I was watching the Champions League match last week between Manchester United and Aalborg, and was desperately wishing for United’s new striker Dimitar Berbatov to break his goal-scoring duck. As such, I was watching him closely throughout the match (and had been watching him closely since he signed). What disappointed me at first, was that unlike his team-mate Wayne Rooney (who was running all over the place trying to chase the ball down), Berbatov looked like he was having a casual Sunday stroll around the pitch. But when the ball came near him, he would spring into action with quite an amazing turn of speed. He went on to score two goals in the match – both of which required a high degree of alertness to pull off.
This got me thinking of other sportsmen I’ve seen succeed, and also those that have not lived up to their potential.
Roger Federer is another who looks like he’s tired and heavy headed as he walks between points. Like Berbatov, he springs into action as soon as the ball is served, and shows tremendous athleticism during his points. Even Cristiano Ronaldo, who darts around the pitch, walks away very gingerly after a passage of play.

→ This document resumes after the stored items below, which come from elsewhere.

First-principles data

Compound  Symmetry  System  experiment  Theory  Theoretical electronic band gap [eV]
beta-MoGe2  I4/mmm  +4.5% shear strain between [001] and [100]  unstrained MoGe2 (phase not stated): band gap 0 eV (metallic, no gap)  DFT (PBEsol)  0.00
PtPb2  Fm-3m, No. 225  -  -  HSE12s+SOC  0.00
SrNiSeO6  P312  -  -  HSE06 hybrid DFT  3.23
Li2SnPbSe3  Cm, No. 8  -  -  B3PW91  1.32
NbS2F2  P-1, No. 2  at p = 2 GPa  -  DFT-LDA  1.48
Ga3NSb2  I-4m2  -  -  r2SCAN meta-GGA  0.00
Cd3Mg2STe4  R3m, No. 160  -  -  r2SCAN+rVV10  0.89
SnZrF6  R-3, No. 148  -  -  HSE06 hybrid DFT  5.56
Si5C2Ge3  R3m  -  -  HSE06 hybrid DFT  0.00
MnNi5  Cmmm, No. 65  -  -  HSEsol  0.00
In2GaP3  I-4m2, No. 119  at p = 2 GPa  -  mTASK  2.19
niobium digermanide  I4/mmm, No. 139  -  NbGe2 (CrSi2 type, P6222): band gap 0 eV (metallic, no gap)  HISS  0.00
Computed values

- CaCdZnSe₃ (space group P3m1): GGA-PBEsol (remark: doubtful: the cell is unstable against strain in DFT) elastic constant C11 62.61 GPa, elastic constant C12 37.34 GPa, elastic constant C13 33.90 GPa, elastic constant C33 82.27 GPa, elastic constant C44 -3.42 GPa
- HfGa₈ (space group I4/mmm): PET-OMAD-S (machine-learned potential) elastic constant C11 52.96 GPa, elastic constant C12 112.4 GPa, elastic constant C13 64.09 GPa, elastic constant C33 102.9 GPa, elastic constant C44 -13.91 GPa
- CsCl-type ZrPd: GGA-PBE (remark: doubtful: the cell is unstable against strain in DFT) elastic constant C11 131.5 GPa, elastic constant C12 143.3 GPa, elastic constant C44 34.03 GPa
- ZnSnO2 (space group P4/nmm): PBE+D3(BJ) (remark: doubtful: the cell is unstable against strain in DFT) elastic constant C11 101.3 GPa, elastic constant C12 128.0 GPa, elastic constant C13 6.59 GPa, elastic constant C33 43.77 GPa, elastic constant C44 -268.5 GPa
- BaAl₂TiO₆ (space group P4/mmm): SevenNet-l3i5 (machine-learned potential) elastic constant C11 262.0 GPa, elastic constant C12 177.3 GPa, elastic constant C13 102.6 GPa, elastic constant C33 349.3 GPa, elastic constant C44 -168.2 GPa
- Li₂PbGeSe₄ (space group I4̄): PET-MAD-S 1.6 (machine-learned potential) elastic constant C11 36.57 GPa, elastic constant C12 23.53 GPa, elastic constant C13 25.77 GPa, elastic constant C33 40.36 GPa, elastic constant C44 -8.51 GPa
- Sc2CuSiN4 (space group P-6m2): PET-OMat-S (machine-learned potential) elastic constant C11 176.7 GPa, elastic constant C12 189.5 GPa, elastic constant C13 135.1 GPa, elastic constant C33 237.3 GPa, elastic constant C44 51.23 GPa
- HfCrN2 (space group P-6m2): SevenNet-l3i5 (machine-learned potential) elastic constant C11 -161.6 GPa, elastic constant C12 527.6 GPa, elastic constant C13 56.39 GPa, elastic constant C33 370.4 GPa, elastic constant C44 9.06 GPa
- GeTi (space group Pm3̄m): BLYP (remark: doubtful: the cell is unstable against strain in DFT) elastic constant C11 -43.19 GPa, elastic constant C12 169.0 GPa, elastic constant C44 -136.0 GPa
- ZrSiC₂ (space group R3m): r2SCAN meta-GGA (remark: doubtful: the cell is unstable against strain in DFT) elastic constant C11 285.6 GPa, elastic constant C12 87.55 GPa, elastic constant C13 95.05 GPa, elastic constant C33 370.0 GPa, elastic constant C44 -8.61 GPa
- MnAl (space group Pm-3m): GGA-PBEsol (remark: doubtful: the cell is unstable against strain in DFT) elastic constant C11 151.1 GPa, elastic constant C12 174.7 GPa, elastic constant C44 109.7 GPa
- LiBiNb₂O₆ (space group P4/mmm): SevenNet-l3i5 (machine-learned potential) (remark: doubtful: the cell is unstable against strain in DFT) elastic constant C11 319.4 GPa, elastic constant C12 91.37 GPa, elastic constant C13 89.08 GPa, elastic constant C33 323.7 GPa, elastic constant C44 -2.00 GPa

Formula & System & Method & Remark & Result \\
\hline
Sn in place of one Mo atom 4.6 Å below the Mo(100) surface & - & rev-vdW-DF2 & - & Sn height above the topmost atoms of the clean surface -4.57 angstrom; off-centre displacement of the tin atom 0.02 angstrom; d_min(Sn–Mo) 2.79 angstrom; Bader charge on Sn -0.17 e; Δr_max (host atoms) 0.10 angstrom \\
bare W(110) slab & reaction MoOCl4 → MoOCl3* + Cl* at a full inhibitor layer of acetylacetone (enol) (bound by Hacac → C5H7O2* + ½ H2; 2.7 per nm²), less one molecule per cell,, 1.48 nm² periodic slab model & optB88-vdW//r²SCAN+rVV10 & not checked against measurements; other bonds change too & ΔE, separated reactants → adsorbed products -5.49 eV \\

First-principles data

## delafossite AgRhO$_2$(01$\bar{1}$2) slab (space group R$\bar{3}$m, rhombohedral)
RPBE results
adsorption energy of H by RPBE: -0.16 eV

## Pd2PtGe3 (space group Pnma), (011) surface
RPBE results
adsorption energy of H by RPBE: -0.01 eV

## tetragonal Ta$_8$Nb$_8$InSe$_6$S(001) slab (space group P4mm, tetragonal), slab: large
RPBE results
remark: relaxed again to a c axis 29% longer than its try's
adsorption energy of H by RPBE: 0.21 eV

## orthorhombic NiIn$_3$(010) slab (space group Cmcm, orthorhombic)
RPBE results
remark: relaxed again to a volume 8% larger than its try's
adsorption energy of H by RPBE: 0.22 eV

## V5Mn4FeCu2 (space group Pmma), (001) surface, slab: large
RPBE results
adsorption energy of H by RPBE: -0.18 eV
adsorption energy of S by RPBE: -1.11 eV
adsorption energy of H less that of S by RPBE: 0.93 eV

## tetragonal NiIrSi$_4$(101) slab (space group P4/mmm, tetragonal), slab: large
RPBE results
adsorption energy of H by RPBE: 0.04 eV

## orthorhombic Pt$_5$Cu(131) slab (space group Cmmm, orthorhombic)
RPBE results
adsorption energy of H by RPBE: -0.40 eV
adsorption energy of CH3 by RPBE: 0.56 eV
adsorption energy of H less that of CH3 by RPBE: -0.96 eV

## ThCr2Si2-type PrCo2P2, (0 0 1) facet
RPBE results
adsorption energy of H by RPBE: -0.48 eV
adsorption energy of N by RPBE: -0.36 eV
adsorption energy of H less that of N by RPBE: -0.13 eV

## MgNi3Ga2 (space group P-3m1), (10-12) surface
RPBE results
adsorption energy of H by RPBE: -0.40 eV
adsorption energy of CH3 by RPBE: 0.96 eV
adsorption energy of H less that of CH3 by RPBE: -1.36 eV

## orthorhombic Li$_2$WReN$_4$(100) slab (space group Pmma, orthorhombic), slab: large
RPBE results
adsorption energy of H by RPBE: -1.20 eV

## Sc5Se6S2 (space group R-3m), (01-12) surface
RPBE results
adsorption energy of H by RPBE: 0.10 eV

## trigonal CoNiSn$_3$(0001) slab (space group P$\bar{3}$m1, trigonal)
RPBE results
adsorption energy of H by RPBE: 0.14 eV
CoNiPt₂ (R3m) by AM05 -> total magnetic moment per atom 0.8 μB/atom
Fe2PCl, sheet, +1% uniaxial strain along a shortest lattice vector by DFT (PBEsol) (remark: doubtful: the cells may differ in a second way, such as a distortion that only some of them made, so their differences needn't come from the stated change) -> total magnetic moment per atom 1.1 μB/atom
Co₃Cr₈MnO₁₆ (P-4m2) by PBE+U -> total magnetic moment per atom 0.4 μB/atom
CrNSiW (Pmm2), on the lattice of WMoSiN by LDA (VWN) -> total magnetic moment per atom 0.1 μB/atom
Fe₂SeTe (P4/nmm), +3% uniaxial strain along [110] by PBE+D3(BJ) -> total magnetic moment per atom 0.9 μB/atom
Mg3Cd3Mn2O8 (Pmm2) by DFT (PBE) (remark: not the ground state) -> total magnetic moment per atom 0.6 μB/atom
VSnSe4, sheet, +2% uniaxial strain along a shortest lattice vector, other dimensions held by DFT (PBE) -> total magnetic moment per atom 0.1 μB/atom
HfVO4 (Cmmm), +3% biaxial strain in the (001) plane, other dimensions held by DFT (PBEsol) -> total magnetic moment per atom 0.2 μB/atom
Mn₂PdPt (F-43m) by WC (remark: not the ground state) -> total magnetic moment per atom 2.0 μB/atom
F₄MgMn (Cmmm), on the lattice of MgCoF4 by LAK -> total magnetic moment per atom 0.8 μB/atom
AgFeMn₂O₆ (R3) by hybrid DFT (HSE06) -> total magnetic moment per atom 0.1 μB/atom
Co₂FeMn (P4mm), +1% uniaxial strain along [100] by DFT (LDA) (remark: doubtful) -> total magnetic moment per atom 0.7 μB/atom
Mn2CoNiGe2 (P-6m2), -1% biaxial strain in the (0001) plane by rev-vdW-DF2 -> total magnetic moment per atom 0.9 μB/atom
Ba₂FeO₆V (Pmm2), -1.5% biaxial strain in the (100) plane by DFT (PBEsol) -> total magnetic moment per atom 0.4 μB/atom
B₁₂Gd₂Rh₅Y₆ (C2/m) by PBE+U -> total magnetic moment per atom 0.6 μB/atom
CoMgO₂ (Pmn2₁) by PBE+U -> total magnetic moment per atom 0.8 μB/atom
B₄CoFe₂Ni (Pm), -1% biaxial strain in the (001) plane by vdW-DF -> total magnetic moment per atom 0.2 μB/atom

On the other hand, there have been many sportsmen who have faded quickly from the top, or not achieved the heights that many thought they would. One of the reasons a sportsperson looks impressive in the first place is the high level of energy that they display from an early stage. But these athletes seem to suffer from burn-out and injuries more often.
From this, I have a theory (albeit not very revolutionary), that in order to be successful, a sportsperson needs to be able to pace themselves carefully in order to conserve as much energy as possible until they absolutely need it. There are parallels to this phenomenon in the natural world (from which I believe we can learn so much from). Looking at predatory animals such as lions, snakes, crocodiles and so on; we see that the last thing they do is to chase down their prey. Rather, it’s more of a tactical process in which they get themselves in to such a position that they have the highest probability possible of catching their prey before they commit to using up their energy in one burst.
There are things that all of us can draw from this too. As a civilisation where it has no longer become a struggle to find food every day (at least, for most of the developed world), we often become inefficient with our use of energy. The fact still remains however (and I have noticed this in myself), that we work best in bursts, taking regular rests and breaks in order to avoid over-exertion.